4. 30% of the U.S.–Mexico remittance corridor will run on stablecoins
Stablecoins will process at least 30% of the $64.7B remittance corridor between the U.S. and Mexico.
This is actually a very data driven guess since adoption is already compounding. Stablecoins represented roughly 10% of the corridor in 2024, and we estimate them to have been at around 17% in 2025. At current growth rates, reaching 30% in 2026 is a natural continuation, and not aggressive at all.
Volume will concentrate around platforms that already operate at scale. Félix Pago continues to expand rapidly, while Bitso Business has become core settlement infrastructure for stablecoin-based remittances (among other products), offering lower costs, faster settlement, and higher reliability than traditional rails. As usage compounds, stablecoins move from a complementary rail to a dominant one.
Interlude
Let's do rapid fire predictions with the rest, why not.

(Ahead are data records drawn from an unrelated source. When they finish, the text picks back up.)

β-Al0.75Ga1.25O3/β-Al0.75In0.25GaO3 on β-Al0.25In0.25Ga1.5O3(010); an ML model of a dielectric-dependent hybrid+SOC (remark: this method failed a lab check); conduction-band offset (β-Al0.75In0.25GaO3 minus β-Al0.75Ga1.25O3): -0.22 eV
Fm-3m Cu(111) on Pnma Sr3SiO(100); ML-r²SCAN+rVV10 (remark: this method failed a lab check); work of interfacial separation: 1.33 J m⁻²
CuPd(110) on LaGaO3(010) (orthorhombic perovskite structure); ML-r²SCAN+rVV10 with HSE06 band edges; n-type Schottky barrier: 3.22 eV
HgCd2Te2Se in Cmc21, silicon incorporated on the mercury sublattice (Si_Hg); ML-DD-RSH-CAM (remark: further charges may be stable); (-1/0) charge transition level above the VBM: 1.65 eV
film of Cd(0001) on anti-rutile-type Ti2N(111); ML-r²SCAN+rVV10 (remark: this method failed a lab check); work of separation (WoS): 1.70 J m⁻²
SrGaSn in P63/mmc; ML-r²SCAN; bulk elastic modulus: 42.5 GPa
rhombohedral CuAlO2(01-12)/hexagonal Mg(0001), coincidence cell 3; ML-r²SCAN+rVV10 (remark: this method failed a lab check); work of interfacial separation: 0.97 J m⁻²
Ba2Ca3Si2N6 in C2/m, (11-2)-oriented surface; ML-r²SCAN; ionisation energy: 2.09 eV
NaTlBr2 in R-3m; ML-r²SCAN+rVV10; CBM effective mass: 0.48 m_e
SiOF2 in P21; ML-r²SCAN+rVV10 (remark: without LO-TO splitting); highest phonon wavenumber at q = 0 (without LO–TO splitting): 1154 cm-1
CoIrSi6 in Cmmm, (110)-oriented surface; ML-RPBE; RPBE adsorption energy of N: -0.14 eV
R-3m KLaO2(0001) on Pm-3m CsBr(110); ML-r²SCAN+rVV10 with HSE06 band edges; valence-band offset (KLaO2 minus CsBr): 2.12 eV
ZnGaInS4 in I-4; ML-HSE06; estimated E_g: 3.02 eV
AlGaAs2 with an a-Si0.7Zr0.3O1.45N0.36 overlayer; ML-r²SCAN with hybrid band edges (remark: a learned potential made the glass; this method failed a lab check); electron tunneling barrier: 1.60 eV
BiGaS3 in Pnma, (310)-oriented surface; ML-r²SCAN+rVV10; ionisation energy: 6.04 eV
gadolinium tantalate in C2/c; ML-r²SCAN (remark: without LO-TO splitting); highest phonon wavenumber at q = 0 (without LO–TO splitting): 807 cm-1
Ca3Ga2P4 in C2/c, magnesium incorporated on the gallium sublattice (Mg_Ga); ML-HSE06 (remark: further charges may be stable); (-1/0) charge transition level above the VBM: 0.00 eV
a-As17Te34Se49 (at.%); ML-r²SCAN with HSE06's shift (remark: a learned potential made the glass; this method failed a lab check); estimated Tauc bandgap E_g: 0.91 eV
cubic Ar(100)/cubic YMg(100); ML-r²SCAN+rVV10 (remark: this method failed a lab check); work of interfacial separation: 0.22 J m⁻²
Ir with Te in solid solution (550 K); ML-r²SCAN; grain boundary segregation free energy: -1.34 eV
Na4NiTeO6 in P-1; ML-r²SCAN; E_f: -1.65 eV/atom
a-ZrO2 with a Mg3Au overlayer, with 7 O/nm² at the interface; ML-r²SCAN (remark: a learned potential made the glass; this method failed a lab check); effective workfunction Φ_eff: 3.63 eV
tetragonal InGaAs2(100) [zincblende (110)]/orthorhombic YF3(101) heterointerface; ML-r²SCAN+rVV10 with HSE06 band edges; valence-band offset (InGaAs2 minus YF3): 6.30 eV
Si18H18O4As2 in P-1; ML-r²SCAN+rVV10; m_h*: 1.98 m_e
Sr4CaTiTa2O12 in I41/amd; ML-r²SCAN; CBM effective mass: 0.71 m_e
P6/mmm ZrB2(11-20) on R3m InGaZnO4(11-20); ML-r²SCAN+rVV10 with HSE06 band edges (remark: this method failed a lab check); n-type Schottky barrier: -0.02 eV
interface of Hg0.5Zn0.0625Cd0.4375Se0.4375Te0.5625 with Cd0.1875Zn0.8125Te on a (001) GaSb substrate; ML-HSE06+SOC (remark: this method failed a lab check); valence-band offset (Hg0.5Zn0.0625Cd0.4375Se0.4375Te0.5625 minus Zn0.8125Cd0.1875Te): 0.07 eV
germanium(IV) sulfate in C2/c; ML-r²SCAN+rVV10; isotopically pure average lattice thermal conductivity at room temperature (r2SCAN, BTE): 2.77 W/m-K
Eu3Si6O9N4 in P3; ML-r²SCAN; m_h*: 48 m_e
a-(PbO)0.864(La2O3)0.136; ML-r²SCAN (remark: a learned potential made the glass); static dielectric constant ε_0: 19.3
Li8Ta3W2Sb5O30 in P1; ML-r²SCAN (remark: without LO-TO splitting); highest phonon wavenumber at q = 0 (without LO–TO splitting): 938 cm-1
SnSe2O6F2 in P21/c; ML-r²SCAN+rVV10 (remark: without LO-TO splitting); highest phonon wavenumber at q = 0 (without LO–TO splitting): 939 cm-1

5. At least 3 Latin American countries, including Mexico, will begin introducing formal stablecoin regulation.
The U.S. will actively push stablecoin regulation through trade and financial negotiations as a way to export the dollar digitally. For emerging markets, adopting regulated dollar rails will be positioned as alignment, making formal stablecoin frameworks a strategic necessity.
6. The global stablecoin market cap will surpass $600B.
We went from $200B to $300B in 2025, 50%. I see this trend compounding over the next few years, and don't see it lower than a 2x.
7. The non-USD stablecoin market cap will grow from $1.5B to $10B.
If you know me, you know I'm bullish on local stablecoins. I've already written three pieces on them, check them out if you'd like to know why:
8. More than 80% of altcoins will fail to reclaim their 2025 highs at any point in 2026.
Liquidity will continue to concentrate around assets with real cash flows, users, or infrastructure relevance. Narrative-driven tokens and recycled VC launches will struggle to attract sustained demand in a more selective market. This does not mean I'm wishing a bear market upon us, bad tokens will just, perform badly.
9. At least 10 major banks or large fintechs will launch their own stablecoins.
Last year we saw dozens of headlines of banks and fintechs wanting to launch their own stablecoin, this year it will come true.